100 pages August 1958

  
Macbeth as science fiction

This is pure fantasy and should not be given the SF label. Although an attempt is made to explain scientifically how Birnam Wood could come to Dunsinane (soldiers carry boughs), and the psychological effect of predictions of things to come on a weak-minded protagonist rings true, much of it is mere blood and thunder.

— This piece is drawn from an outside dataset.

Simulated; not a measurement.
{"formula": "Sr8Ag2Al", "space_group": "Cm", "property": "plasma frequency and Fermi velocity", "method": {"name": "r²SCAN", "program": "The DFT code and BoltzTraP2 26.3.1", "known_error": "In our tests on 28 metals, its plasma frequencies missed the measured ones by 13% in the median and were mostly too high, most of all in the magnets Fe and FeSn, at 1.7 and 2.6 times the measured."}, "notes": ["BoltzTraP2 interpolated the bands from 2860 irreducible k-points. The sums over the Fermi surface are at 300 K, without spin–orbit coupling. The plasma frequency is Drude's, unscreened. All electrons are taken to have one mean free path λ, which isn't calculated. Correlations that make electrons heavier are left out."], "structure": {"cell": {"a": 10.035, "b": 14.753, "c": 6.453, "beta": 105.71}, "sites": [["Sr", "2a", 0, 0, 0], ["Sr", "2a", 0.2708, 0, 0.6275], ["Sr", "4b", 0.1319, 0.2703, 0.8104], ["Sr", "4b", 0.3332, 0.3706, 0.3931], ["Sr", "4b", 0.4365, 0.1295, 0.2118], ["Ag", "4b", 0.1372, 0.1861, 0.3143], ["Al", "2a", 0.6354, 0, 0.9247]], "relaxed_in": "r²SCAN", "starting_structure": "a calculated one from the Alexandria database"}, "values": {"plasma_frequency_eV": 1.76, "rms_fermi_velocity_1e5_m_per_s": 2.68, "resistivity_times_mean_free_path_1e-16_ohm_m2": 45.2, "lowest_plasma_frequency_eV": 1.53, "highest_plasma_frequency_eV": 1.87, "resistivity_times_mean_free_path_along_best_axis_1e-16_ohm_m2": 39.2, "resistivity_times_mean_free_path_along_worst_axis_1e-16_ohm_m2": 60.6}, "ground_state": {"method": "r²SCAN", "program": "dft", "energy_above_hull_meV_per_atom": 95, "magnetic_order": "none"}, "notes_on_the_results": {"notes": ["The plasma frequency is 1.87 eV at 4° from a, 1.86 along b and 1.53 at 4° from the normal to the ab plane, with a root mean square of 1.76. On their own k-mesh, these sums have 0.69 states per eV and atom at the Fermi level.", "The resistivity times λ is 39.2 × 10⁻¹⁶ Ω m² at 8° from a, 41.0 along b and 60.6 at 8° from the normal to the ab plane, with a harmonic mean of 45.2."]}, "run_times": {"this_property": ["r²SCAN single point with band energies, 10 runs (11 atoms, 96 k-points): from 25 s (bands at 144 k-points) to 6.2 min (bands at 1,430 k-points) on 16 vCPUs, summing to 15 min.", "BoltzTraP2, band interpolation and Boltzmann transport, 5 runs (11 atoms, 8 bands): from 2 s (63 irreducible k-points) to 43 s (2,860 irreducible k-points) on 4 vCPUs (AMD EPYC), summing to 57 s.", "Together these used 4.2 vCPU-hours."]}}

The story opens with three aliens on the site of a spaceship landing and takeoff (referred to as a "blasted heath"). These aliens are described as weird, fantastical women "that look not like the inhabitants of the earth". Prediction is their game, and it is a con game. They tell MacBeth, the hero (?) that all kinds of fortune are waiting for him. They say he will be Thane of Glamis (he already is), Thane of Cawdor (he already is that, too, but doesn't know it), and King. These aliens seem to have the inside info on things already accomplished — instead of the power of predicting, they have a spy-ray gimmick of some sort, to listen in on distant conversations. (Mr. S. doesn't explain this — he is no Heinlein, so it is a good thing.)

These predictions are double-talk, of course, but Mr. MacB is impressed. Two thanes make him inthane. His gullibility and megalomania get the best of him. His wife helps, too. (Will doesn't like wives.) There is fast-moving action — prediction of his second thanedom, immediately followed by friends entering and telling him the good news; Lady MacB reads letter from her husband, then MacBeth enters. Shake is a follower of the pulp school.
  

Shakespeare's Macbeth presents a lot of unnecessary characters, such as messengers, servants, and hautboys. This writer has to have attendants to act as straight men. Unfortunately they are menials and dare not laugh — or they would at the lines propelled at them. Who would ever say to a messenger: "Thou com'st to use thy tongue; thy story quickly"? Sounds like S. has been reading too much H. Rider Haggard.

There is mention of strange natural phenomena, as in Julius Caesar. Night-dark days, runaway horses, etc. Author thinks this pseudo-Fortean stuff "proves" something — that his characters are so important that even nature acts up. This is something out of Weird Tales.

One of the sordid spiels, beginning, "Tomorrow, and tomorrow", etc., is cribbed from all the quotation books Shake could lay his hands on.

MacBeth sees a dagger in the air (only explanation is the heat) and talks to it. Perhaps the dagger is sharpened by this dull monologue — the reader is not.
  

The best part of the story is the Witches' Rock and Roll, "Double, double, toil and trouble", accompanied by a description of a chemical laboratory befitting the old Clayton Astounding of the early 1930s. Such unlikely chemical ingredients as fillet of a fenny snake and toe of frog make up the Kickapoo Joy Juice that boils in a caldron — this is alchemy, not modern science. MacBeth gets more double-talk Criswellisms worthy of the narrator of Plan 9 from Outer Space, and is so excited he forgets to ask for sleeping pills and spot-remover.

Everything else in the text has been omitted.